Oil workers, also public-sector, have faced similar warnings and defied them. The Iraqi Teachers’ Union saw off an attack on its organisation (using a different decree) earlier this year.
But the more confident the government gets, the greater the danger. The question is whether Iraqi workers and unions can gain confidence and strength even faster. Encouragingly, oil workers in Basra have threatened to block BP and the Chinese National Petroleum Corp. from entering the big Rumaila oilfield under the terms of a contract recently awarded by the Iraqi Oil Ministry. The workers insist that foreign firms should be involved only in restricted circumstances, monitored by the workers.
Sectarian violence and social conditions in Iraq remain hellish, but still short of the muffled civil-war level of 2006 and the first eight months or so of 2007.
In a hugely oil-rich country, over 31% of the population never have access to safe, clean drinking water, according to the US government’s latest report. Electricity output has increased, but 49% of Iraqis never get an electricity supply they find adequate. Unemployment remains very high. Oil production is down a bit on 2009; though oil prices are now rising, Iraqi government revenues were hit in the early part of 2009 by much lower prices than in most of 2008.

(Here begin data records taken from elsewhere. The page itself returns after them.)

Simulation summary

rock-salt ZrC (Fm-3m), +3% uniaxial strain along [110], other dimensions held; PBEsol; average DOS within approximately ±0.2 eV of the Fermi level 0.156 states/eV per atom; average vF 5.391 10⁵ m/s; isotropically averaged Drude plasma energy 3.205 eV; direction-averaged ρλ 30.47 10⁻¹⁶ Ω m²; energy difference ΔE with respect to the unstrained lattice 15.50 meV atom⁻¹; uniaxial tensile stress (negative in compression) 12.62 GPa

Computed values

When amorphous Ta2O5-doped Y2O3 (12 mol% Ta2O5) is calculated with r²SCAN (remark: a learned potential made the glass), the DC dielectric constant is 19.0. When a-Zr0.57Al0.27Y0.16O1.53N0.17 is calculated with r²SCAN (remark: a learned potential made the glass), the DC dielectric constant is 20.5. When a-ZrO2-HfO2-La2O3-MgO (29.9 mol% HfO2, 14.9 mol% La2O3 and 13.8 mol% MgO, balance ZrO2) is calculated with r²SCAN (remark: a learned potential made the glass), the DC dielectric constant is 22.6. When a-Te55Ge30Se15 is calculated with r²SCAN (remark: a learned potential made the glass), the DC dielectric constant is 19.4. When a-In0.37Sn0.34Zn0.29O1.525 is calculated with r²SCAN (remark: a learned potential made the glass), the DC dielectric constant is 15.3. We ran r²SCAN on amorphous ZnO/WO3-doped In2O3 (15.8 mol% ZnO and 8.8 mol% WO3) (remark: a learned potential made the glass) and found that its DC dielectric constant is 17.0. We ran r²SCAN on amorphous Ge43Se40S17 (remark: a learned potential made the glass) and found that its DC dielectric constant is 13.8. When amorphous In62Sn24Zn14 oxide is calculated with r²SCAN (remark: a learned potential made the glass), the DC dielectric constant is 15.8.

Simulation summary

Formula	Symmetry	Functional	Average volume per atom [Å3/atom]
Hf3Pt3Ge2C	I-4m2	PET-OMAD-S (machine-learned potential)	18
First-principles data

Calculations on Sn7Ge5C2 [Cm] with PET-MAD-S 1.6 (machine-learned potential) yield an isotropic shear modulus μ (Hill approximation) of 28.79 GPa, a Young's modulus E in the Hill approximation of 74.28 GPa, an isotropic Poisson ratio (VRH) of 0.290, a longitudinal acoustic velocity (polycrystalline average) of 4.074 km/s, a transverse elastic wave velocity in the polycrystal of 2.215 km/s and a Debye temperature derived from elastic moduli of 252.9 K.
Calculations on B4NP2Sb [Pmm2] with r²SCAN yield a formation energy per atom of 0.08 eV per atom.
Calculations on Ti2TaS2Se4 [P3m1] with HSE06+D3(BJ) yield a calculated VBM–CBM gap of 0.00 eV.
Calculations on InRhTa4 [I422] with SOGGA11 yield a volume of 18.7 Å³/atom.
With r²SCAN+rVV10, we obtain for Ag2CaSi2 [I4/mmm] a calculated VBM–CBM gap of 0.00 eV.
With PBEsol, we obtain for Zn6Te5S [I222] a CBM effective mass of 0.07 m_0.
Calculations on VTaTi2N2 [P4mm] with PET-OMat-S (machine-learned potential) yield a formation energy per atom of -1.15 eV per atom.
With PBEsol, we obtain for Ga4Ca2Ba [Immm] a volume of 26.8 Å³/atom.
Calculations on Zn3S2Se [P63mc] (at 2 GPa) with optB86b-vdW yield an energy at which optical absorption first reaches 10 per micrometre of 3.348 eV, a reflectivity R(λ = 589 nm) of 22.36 %, a refractive index at a wavelength of 589 nm of 2.788, a k (589 nm) of 0.128, a refractive index at a wavelength of 193 nm of 2.454 and a k (193 nm) of 1.995.
Calculations on Al2In2STe3 [P3m1] (+1% equibiaxial strain in (0001)) with rev-vdW-DF2 yield a volume of 31.8 Å³/atom.
With v2-sregTM, we obtain for ordered LaMg2.5Zn1.5 [C2] (constrained to the La2Zn3Ag5 lattice) a mean density of states in a window of roughly ±0.2 eV centred on E_F of 0.669 states/eV per atom.
With rVV10, we obtain for GeH3Cl [Cmc21] (-2% biaxial strain in the (001) plane) a strain energy of 0.635 meV per atom and a mean in-plane stress σ_∥ (positive = tensile) of -0.332 GPa.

Simulation summary

According to LAK on r2SCAN geometries, a Zn atom (bonded to 5 O at 1.93 to 2.27 Å) in a-InGaZnO4 model prepared by cooling at 270 K/ps (defect-free, quenched sample 4) (remark: such values missed their lab check; a learned potential made the glass) has a quadrupole coupling C_Q of ⁶⁷Zn of 24.3 MHz.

elpasolite CLYC (Fm3̄m, no. 225) was studied in GLLB-SC, where its mean electron effective mass equals 1.29 m_e.
4H-SiC (P63mc) (+3% uniaxial strain along [0001]) was studied in DFT (PBE), where its mean electron effective mass equals 0.35 m_e. As measured, unstrained SiC (4H, P63mc) has an electron mass of 0.4 m_e (per valley with 3 valleys, used for Richardson constant on (0001)).
Within GLLB-SC, HfGeSiN₄ (Pm, no. 6) is found to have a mean electron effective mass of 0.38 m_e.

Nevertheless, the consolidation of the government continues. Iraq is in line to take direct control of its oil revenues from the end of 2009 (at present the revenues are still all first paid into a fund held in New York). And Maliki has hinted that for the elections coming in January 2010 he may break from the Shia-Muslim coalition (with the Islamic Supreme Council of Iraq and the Sadr movement) on whose ticket he was elected in December 2005, instead trying to muster Sunni and secular allies.
Iraqi unions are still pushing for a democratic labour law to give unions legal protection. US trade unionists, organised in US Labor Against the War, are actively backing their campaign. British trade unionists should do so too.